Mean Field Type Control with Congestion (II): An Augmented Lagrangian Method

TL;DR

This paper introduces a numerical approach using an augmented Lagrangian method to solve mean-field control problems with congestion, building on prior theoretical work and demonstrating effectiveness through various tests.

Contribution

It develops a finite difference scheme with a variational interpretation and applies an ADMM algorithm for efficient numerical solutions of mean-field control with congestion.

Findings

Finite difference scheme is monotone and variational.

ADMM algorithm effectively solves the variational problem.

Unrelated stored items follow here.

Relaxed structures from a DFT study of an N dangling bond (backed by two Si and one Ga) near the interface of Si3N4 on the polar faces of GaN

They can include metastable forms and reference structures, such as a clean host or a free molecule. Learned potentials proposed many of the starting structures, and made any amorphous part.

A periodic cell (Ga150H41N292Si100, charge -1), relaxed in HSE06:
583
Lattice="11.0371 11.4701 0 -11.9201 11.4701 0 -0.2932 -0.2245 23.9293" pbc="T T T"
H -4.231 10.298 0.021
H 7.248 10.297 0.024
N -1.757 12.702 0.441
N 9.721 12.703 0.445
N 0.03 6.631 0.538
N -0.411 18.1 0.538
N -2.294 4.408 0.682
N -2.736 15.876 0.682
N 0.763 3.568 0.833
N 2.167 8.858 0.838
N -0.939 9.636 0.79
N -7.173 11.088 0.774
N 4.304 11.089 0.775
N -4.925 13.435 0.816
N 6.554 13.436 0.817
N -8.08 14.185 0.836
N 3.398 14.185 0.835
N 0.322 15.038 0.831
N -5.787 16.452 0.762
N 5.691 16.452 0.76
N 1.725 20.328 0.837
N -1.381 21.107 0.791
N 3.057 5.777 0.885
N -3.172 7.358 0.928
N -6.212 8.079 0.899
N 5.266 8.079 0.901
N -10.234 11.903 0.861
N 1.245 11.903 0.86
N 2.616 17.248 0.883
N -3.614 18.828 0.929
N -4.06 10.402 1.009
N 7.419 10.402 1.011
Ga -2.246 10.974 1.318
Ga 9.232 10.972 1.321
Ga -3.179 13.97 1.251
Ga 8.299 13.97 1.253
Ga 0.404 1.682 1.361
Ga -0.526 4.876 1.414
Ga 4.755 6.261 1.418
Ga 1.781 7.03 1.368
Ga -1.343 7.841 1.352
Ga 0.841 10.183 1.396
Ga -5.389 11.74 1.448
Ga 6.089 11.74 1.45
Ga -0.038 13.153 1.358
Ga -6.228 14.644 1.409
Ga 5.25 14.644 1.408
Ga -0.968 16.346 1.412
Ga 4.313 17.731 1.418
Ga 1.339 18.5 1.367
Ga -1.784 19.31 1.351
Ga 0.399 21.653 1.396
Ga 2.584 4.083 1.466
Ga -3.632 5.562 1.457
Ga -7.561 9.339 1.494
Ga 3.918 9.339 1.495
Ga -8.543 12.372 1.452
Ga 2.935 12.373 1.453
Ga 2.141 15.554 1.465
Ga -4.073 17.032 1.457
Ga -4.478 8.615 1.563
Ga 7.001 8.614 1.565
N 0.355 1.742 3.338
N -0.511 4.832 3.336
N -1.372 7.846 3.314
N -2.259 10.938 3.298
N 9.22 10.937 3.3
N -0.087 13.212 3.336
N -3.122 13.975 3.268
N 8.357 13.975 3.271
N -0.953 16.302 3.333
N -1.814 19.315 3.313
N 2.57 3.999 3.409
N -3.603 5.549 3.378
N 4.817 6.316 3.388
N 1.691 7.089 3.354
N -7.569 9.363 3.412
N 3.91 9.363 3.414
N 0.814 10.122 3.367
N -5.387 11.664 3.401
N 6.092 11.664 3.403
N -8.444 12.417 3.404
N 3.035 12.417 3.404
N -6.266 14.731 3.369
N 5.212 14.731 3.369
N 2.128 15.47 3.407
N -4.044 17.019 3.377
N 4.375 17.786 3.387
N 1.249 18.559 3.352
N 0.373 21.592 3.367
N -4.475 8.612 3.465
N 7.004 8.611 3.467
Ga 0.803 3.509 3.999
Ga -2.267 4.267 3.982
Ga 3.025 5.805 3.982
Ga -0.052 6.6 4.019
Ga -3.127 7.333 4.019
Ga 2.122 8.861 4.025
Ga -0.949 9.647 3.98
Ga -4.022 10.427 4.01
Ga 7.457 10.426 4.012
Ga -10.237 11.92 3.987
Ga 1.241 11.922 3.987
Ga -1.828 12.707 3.993
Ga 9.651 12.706 3.995
Ga -4.907 13.465 3.957
Ga 6.571 13.465 3.957
Ga -8.018 14.203 4.03
Ga 3.459 14.203 4.03
Ga 0.361 14.979 3.998
Ga -2.708 15.737 3.981
Ga -5.816 16.499 4.023
Ga 5.661 16.499 4.022
Ga 2.582 17.275 3.981
Ga -0.494 18.069 4.018
Ga -3.567 18.802 4.021
Ga 1.68 20.329 4.025
Ga -1.39 21.114 3.981
Ga -6.249 8.082 4.06
Ga 5.23 8.082 4.061
Ga -7.134 11.156 4.058
Ga 4.344 11.157 4.059
N -2.263 4.272 5.933
N 3.023 5.802 5.947
N -0.951 9.644 5.938
N -4.912 13.454 5.929
N 6.566 13.454 5.93
N -2.705 15.742 5.929
N 2.58 17.272 5.945
N -1.392 21.112 5.939
N -1.385 1.219 5.957
N 0.809 3.508 5.954
N -0.066 6.58 5.964
N -3.135 7.341 5.959
N -6.252 8.092 5.992
N 5.228 8.092 5.994
N -9.348 8.87 5.971
N 2.131 8.872 5.972
N -4.024 10.411 5.96
N 7.455 10.41 5.962
N -7.135 11.155 6
N 4.344 11.156 6.001
N -10.232 11.924 5.96
N 1.246 11.925 5.959
N -1.827 12.691 5.955
N -8.017 14.209 5.978
N 3.461 14.21 5.978
N 0.368 14.978 5.95
N -5.803 16.5 5.962
N 5.674 16.5 5.962
N -0.508 18.049 5.96
N -3.576 18.81 5.959
Ga 0.381 1.728 6.625
Ga -2.716 2.489 6.587
Ga 2.578 4.02 6.601
Ga -0.499 4.785 6.593
Ga -3.595 5.549 6.567
Ga 4.786 6.295 6.603
Ga 1.714 7.082 6.596
Ga -1.376 7.875 6.605
Ga -4.475 8.622 6.581
Ga 7.007 8.619 6.583
Ga -7.585 9.367 6.616
Ga 3.896 9.368 6.616
Ga -10.67 10.146 6.624
Ga 0.809 10.15 6.622
Ga -2.263 10.91 6.614
Ga 9.217 10.905 6.616
Ga -5.36 11.677 6.602
Ga 6.119 11.675 6.602
Ga -8.473 12.431 6.624
Ga 3.004 12.433 6.625
Ga -0.062 13.2 6.626
Ga -3.156 13.962 6.589
Ga -6.245 14.711 6.595
Ga 5.231 14.71 6.594
Ga 2.134 15.491 6.603
Ga -0.941 16.255 6.594
Ga -4.033 17.018 6.571
Ga 4.34 17.766 6.602
Ga 1.269 18.55 6.599
Ga -1.816 19.341 6.609
N -2.719 2.492 8.539
N -0.487 4.787 8.543
N -3.599 5.56 8.503
N -6.691 6.283 8.547
N 4.791 6.284 8.548
N 1.718 7.083 8.536
N -4.483 8.623 8.523
N 6.999 8.621 8.524
N -3.161 13.965 8.537
N -6.252 14.704 8.543
N 5.225 14.702 8.544
N -0.928 16.255 8.536
N -4.037 17.029 8.503
N 1.273 18.551 8.536
N 0.389 1.723 8.596
N 2.578 4.015 8.557
N -1.37 7.901 8.553
N -7.588 9.351 8.553
N 3.893 9.352 8.553
N -10.664 10.141 8.591
N 0.815 10.144 8.591
N -2.266 10.906 8.572
N 9.216 10.902 8.574
N -5.373 11.661 8.56
N 6.108 11.66 8.562
N -8.474 12.431 8.578
N 3.005 12.432 8.578
N -0.054 13.195 8.594
N 2.134 15.484 8.556
N -1.81 19.365 8.554
Ga -2.274 4.295 9.131
Ga -0.054 6.598 9.141
Ga -3.145 7.35 9.124
Ga -6.247 8.076 9.145
Ga 5.237 8.077 9.146
Ga -2.707 15.769 9.147
Ga -3.582 18.815 9.135
Ga -1.392 1.22 9.197
Ga 0.835 3.51 9.241
Ga -5.352 5.012 9.16
Ga 3.016 5.796 9.201
Ga -9.348 8.849 9.227
Ga 2.134 8.856 9.223
Ga -4.036 10.395 9.194
Ga 7.444 10.39 9.194
Ga -7.159 11.135 9.181
Ga 4.319 11.137 9.18
Ga -1.835 12.698 9.2
Ga -4.925 13.447 9.191
Ga 6.551 13.445 9.191
Ga -8.02 14.216 9.218
Ga 3.452 14.218 9.221
Ga -5.785 16.483 9.166
Ga 2.569 17.264 9.205
Ga -0.497 18.055 9.159
Ga -0.935 9.678 9.289
Ga -10.214 11.904 9.284
Ga 1.262 11.911 9.284
Ga 0.387 14.985 9.253
Ga -1.374 21.135 9.294
N -3.135 7.37 11.037
N -3.574 18.837 11.044
N -1.414 1.234 11.136
N -2.278 4.333 11.054
N -5.335 4.976 11.109
N 3.007 5.797 11.145
N -0.06 6.629 11.059
N -6.233 8.037 11.08
N 5.248 8.04 11.08
N -7.199 11.082 11.115
N 4.282 11.085 11.114
N -1.859 12.708 11.135
N -2.712 15.803 11.056
N -5.775 16.449 11.114
N 2.566 17.265 11.146
N -0.498 18.087 11.065
N 0.831 3.524 11.235
N -9.333 8.824 11.18
N 2.146 8.826 11.178
N -4.051 10.388 11.162
N 7.43 10.387 11.161
N -4.93 13.425 11.152
N 6.553 13.427 11.157
N -8.023 14.22 11.171
N 3.455 14.222 11.173
N 0.393 14.987 11.229
N -0.929 9.738 11.319
N -10.204 11.888 11.26
N 1.275 11.889 11.26
N -1.367 21.198 11.319
Ga -2.703 2.555 11.699
Ga -0.516 4.861 11.652
Ga -3.608 5.615 11.716
Ga -6.685 6.239 11.711
Ga 4.803 6.244 11.709
Ga -1.389 7.893 11.733
Ga -4.483 8.58 11.707
Ga 7.005 8.574 11.713
Ga -5.445 11.625 11.719
Ga 6.037 11.62 11.719
Ga -3.145 14.038 11.708
Ga -4.034 17.08 11.746
Ga 0.355 1.704 11.844
Ga 1.676 7.046 11.817
Ga -7.552 9.269 11.754
Ga 3.933 9.273 11.751
Ga -6.249 14.683 11.776
Ga 5.222 14.68 11.778
Ga -0.948 16.321 11.758
Ga 1.226 18.508 11.829
Ga -1.822 19.34 11.764
Ga 2.609 4.046 11.923
Ga -2.356 11.005 11.876
Ga 9.133 10.985 11.865
Ga -8.431 12.424 11.861
Ga 3.046 12.428 11.861
Ga -0.089 13.185 11.853
Ga 2.15 15.518 11.933
Ga -10.553 10.09 12.012
Ga 0.928 10.1 12.006
H 0.216 1.522 13.389
H -8.189 12.579 13.444
H 3.299 12.573 13.443
H -0.226 12.99 13.393
N -3.011 14.428 13.547
N -2.526 2.942 13.55
N -0.68 5.19 13.586
N -3.391 5.762 13.631
N -6.46 6.079 13.605
N 5 6.095 13.606
N -1.488 7.805 13.629
N -4.501 8.26 13.594
N 6.981 8.278 13.602
N -5.814 11.486 13.553
N 5.671 11.48 13.553
N -1.151 16.649 13.6
N 1.397 7.12 13.739
N -7.43 8.659 13.743
N 4.056 8.671 13.743
N -3.872 17.231 13.66
N 0.947 18.586 13.739
N -1.923 19.293 13.653
N 2.95 4.269 13.801
N 2.504 15.738 13.805
N -2.903 11.474 13.935
N 8.589 11.462 13.94
N -6.343 14.598 13.874
N 5.138 14.591 13.874
H -0.013 4.529 14.008
N -9.912 9.81 13.959
N 1.562 9.8 13.955
Si -2.32 4.563 14.077
Si -3.083 7.403 14.149
H -7.228 9.59 14.134
H 4.26 9.604 14.127
H -5.37 14.853 14.084
H 6.105 14.851 14.092
Si -2.709 16.063 14.069
Si -5.991 7.591 14.193
Si 5.498 7.599 14.195
Si -0.683 18.193 14.242
Si -3.516 18.867 14.151
Si -0.222 6.828 14.262
H -0.053 14.27 14.396
Si -7.365 16.11 14.36
Si 4.102 16.101 14.367
H 0.458 2.652 14.467
Si 2.381 8.33 14.478
H -2.16 10.995 14.492
H 9.326 10.963 14.487
Si 1.919 19.786 14.478
Si -4.518 11.188 14.625
Si 6.964 11.171 14.623
Si -6.31 12.809 14.589
Si 5.177 12.805 14.588
Si -3.095 13.212 14.716
Si 8.406 13.177 14.714
N 0.559 3.396 15.16
Si 0.903 10.592 15.249
N 0.125 14.815 15.236
Si 2.18 3.908 15.273
Si -10.58 10.591 15.253
N -4.67 12.842 15.302
N 6.829 12.839 15.289
Si 1.711 15.384 15.272
N -10.394 12.27 15.511
N 1.113 12.26 15.495
N -2.267 4.32 15.744
N -0.8 10.674 15.658
N -2.752 15.776 15.746
N -1.244 22.117 15.68
N 2.937 14.221 15.846
N -1.37 1.834 15.91
N -5.788 7.643 15.904
N 5.688 7.646 15.908
N -3.014 7.85 15.854
N -4.892 10.171 15.923
N 6.59 10.17 15.931
N -7.263 11.935 15.906
N 4.229 11.939 15.903
N -1.836 13.312 15.906
N -8.553 14.209 15.852
N -3.458 19.318 15.864
N -0.393 6.781 16.011
N -0.836 18.238 16.015
N -7.222 16.298 16.092
N 4.27 16.305 16.096
Si -0.859 3.457 16.173
N -8.676 8.039 16.172
N 2.801 8.039 16.17
Si -0.516 12.318 16.244
Si -1.317 14.949 16.156
Si -0.092 0.8 16.283
Si -8.896 12.645 16.281
Si 2.594 12.658 16.271
H -2.427 5.11 16.353
N 1.948 5.252 16.405
Si -4.445 8.585 16.432
Si 7.038 8.58 16.438
H -2.927 16.564 16.351
N 1.511 16.723 16.416
Si -1.674 7.586 16.893
Si -7.105 7.925 16.898
Si 4.373 7.931 16.9
N -10.189 10.027 16.895
N 1.273 10.015 16.89
Si -6.207 10.863 16.913
Si 5.274 10.865 16.916
Si -2.11 19.038 16.887
Si -7.389 14.808 16.986
Si 4.097 14.812 16.983
H -5.513 13.517 17.061
H 5.973 13.515 17.066
Si 0.041 17.212 17.148
Si 3.443 5.393 17.205
Si 0.491 5.75 17.152
Si 3.004 16.861 17.206
Si -0.379 10.223 17.278
Si -0.805 21.662 17.297
N -7.233 9.575 17.522
N 4.238 9.58 17.519
N -0.41 4.213 17.614
Si -8.968 9.159 17.593
Si 2.503 9.164 17.591
N -0.869 15.688 17.615
N -6.235 13.821 17.72
N 5.251 13.824 17.72
H -4.667 6.05 17.842
N -1.182 8.927 17.92
N -9.33 12.826 17.928
N 2.157 12.825 17.919
H -5.117 17.528 17.854
N -1.617 20.378 17.935
N -0.141 0.31 18.005
N -0.582 11.805 17.984
N -2.077 6.435 18.087
N 4.059 6.699 18.102
N -4.393 8.768 18.148
N -2.525 17.909 18.1
N 3.625 18.168 18.103
N 3.498 4.003 18.207
N 7.077 8.768 18.154
N -5.075 11.587 18.171
N 6.403 11.588 18.176
N 3.069 15.473 18.211
H -9.878 12.086 18.338
H 1.588 12.092 18.313
N 0.602 6.75 18.583
H -3.151 13.611 18.608
N 0.16 18.212 18.59
H 8.299 13.614 18.687
Si -3.546 5.994 18.795
Si -3.992 17.467 18.801
Si -4.106 10.362 18.87
Si 7.367 10.359 18.877
Si -9.247 14.198 18.941
Si 2.24 14.196 18.934
Si -1.862 15.365 19.043
N -1.824 2.209 19.122
Si -1.413 3.891 19.05
Si -6.012 12.746 19.148
N -2.279 13.683 19.125
Si 5.461 12.748 19.151
N -3.119 4.429 19.34
N -9.366 8.844 19.33
N 2.111 8.846 19.331
N -3.569 15.901 19.342
Si -1.111 0.681 19.418
Si -0.91 6.516 19.371
Si -1.55 12.165 19.402
Si -1.354 17.982 19.375
N -2.495 10.679 19.487
N 8.978 10.671 19.497
Si -1.366 9.303 19.622
Si -1.81 20.763 19.631
Si -4.974 8.127 19.711
Si 6.502 8.124 19.717
Si 4.275 6.278 19.821
Si 3.835 17.749 19.82
Si 1.603 7.267 19.932
Si 1.16 18.733 19.93
N 1.299 3.031 19.967
N -6.938 11.405 19.952
N 4.541 11.4 19.956
N 0.871 14.502 19.966
N -0.546 4.982 20.075
N -8.111 13.764 20.129
N 3.384 13.757 20.117
N -0.993 16.445 20.081
N -3.977 6.862 20.245
N -6.496 16.374 20.18
N 4.989 16.375 20.182
N 2.561 5.862 20.269
N -1.58 7.781 20.31
N -6.579 7.927 20.268
N 4.895 7.925 20.269
N -4.833 9.755 20.311
N 6.641 9.753 20.318
N 2.125 17.333 20.271
N -4.424 18.332 20.255
N -2.022 19.245 20.323
Si -4.367 4.048 20.436
N -5.526 13.95 20.363
N 5.961 13.951 20.364
Si -4.81 15.515 20.436
N -9.778 11.788 20.505
N 1.702 11.79 20.503
Si 1.126 4.659 20.61
N -0.024 9.893 20.578
Si -9.758 10.061 20.569
Si 1.721 10.064 20.569
Si 0.684 16.129 20.606
N -0.465 21.359 20.58
Si -6.692 9.741 20.795
Si 4.785 9.74 20.799
Si -8.145 12.2 20.799
Si 3.335 12.199 20.799
Si -7.025 14.834 20.757
Si 4.458 14.833 20.754
Si 0.694 13.074 21.046
N -0.486 0.934 21.139
Si 1.134 1.6 21.052
H -0.382 10.709 21.088
N -0.926 12.411 21.128
H -0.823 22.168 21.099
Si -2.783 7.377 21.462
N 0.694 7.364 21.547
H 0.148 8.222 21.495
Si -3.228 18.844 21.469
H -0.292 19.689 21.497
N 0.256 18.832 21.55
N -8.333 9.888 21.663
N 3.142 9.887 21.666
Si -4.212 10.092 21.909
Si 7.264 10.09 21.914
N -3.545 11.748 22.149
N -4.113 4.303 22.174
N 7.931 11.748 22.154
N -4.556 15.768 22.174
N 0.773 4.83 22.32
N -3.276 8.742 22.32
N 8.2 8.742 22.327
N 0.334 16.298 22.319
N -1.933 6.028 22.358
N -5.943 10.148 22.395
N 5.532 10.146 22.4
N -7.401 15.1 22.416
N 4.078 15.1 22.413
N -2.376 17.496 22.363
Si -1.668 1.255 22.503
N 1.677 2.302 22.537
N -1.355 3.032 22.525
H -4.348 12.291 22.483
H 7.128 12.291 22.486
N -7.845 12.406 22.475
N 3.634 12.406 22.475
Si -2.108 12.727 22.496
N 1.236 13.77 22.536
N -1.797 14.501 22.525
H -5.988 6.116 22.565
H 5.491 6.115 22.566
Si -0.168 6.235 22.64
Si -0.609 17.703 22.639
Si -2.507 4.397 22.836
Si -2.95 15.865 22.835
Si -6.132 16.187 22.939
Si 5.346 16.188 22.938
Si 0.381 3.352 23.04
Si -7.422 10.826 22.951
Si 4.054 10.826 22.953
Si -8.491 13.873 23.043
Si 2.986 13.873 23.043
Si -0.06 14.822 23.038
H 1.929 8.636 23.748
H -1.301 9.396 23.701
H 1.486 20.105 23.746
H -1.745 20.866 23.701
H -3.515 7.292 23.848
H -6.465 7.907 23.811
H 5.015 7.909 23.813
H -3.957 18.763 23.849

Numerical tests validate the method's robustness and applicability.

Abstract

This work deals with a numerical method for solving a mean-field type control problem with congestion. It is the continuation of an article by the same authors, in which suitably defined weak solutions of the system of partial differential equations arising from the model were discussed and existence and uniqueness were proved. Here, the focus is put on numerical methods: a monotone finite difference scheme is proposed and shown to have a variational interpretation. Then an Alternating Direction Method of Multipliers for solving the variational problem is addressed. It is based on an augmented Lagrangian. Two kinds of boundary conditions are considered: periodic conditions and more realistic boundary conditions associated to state constrained problems. Various test cases and numerical results are presented.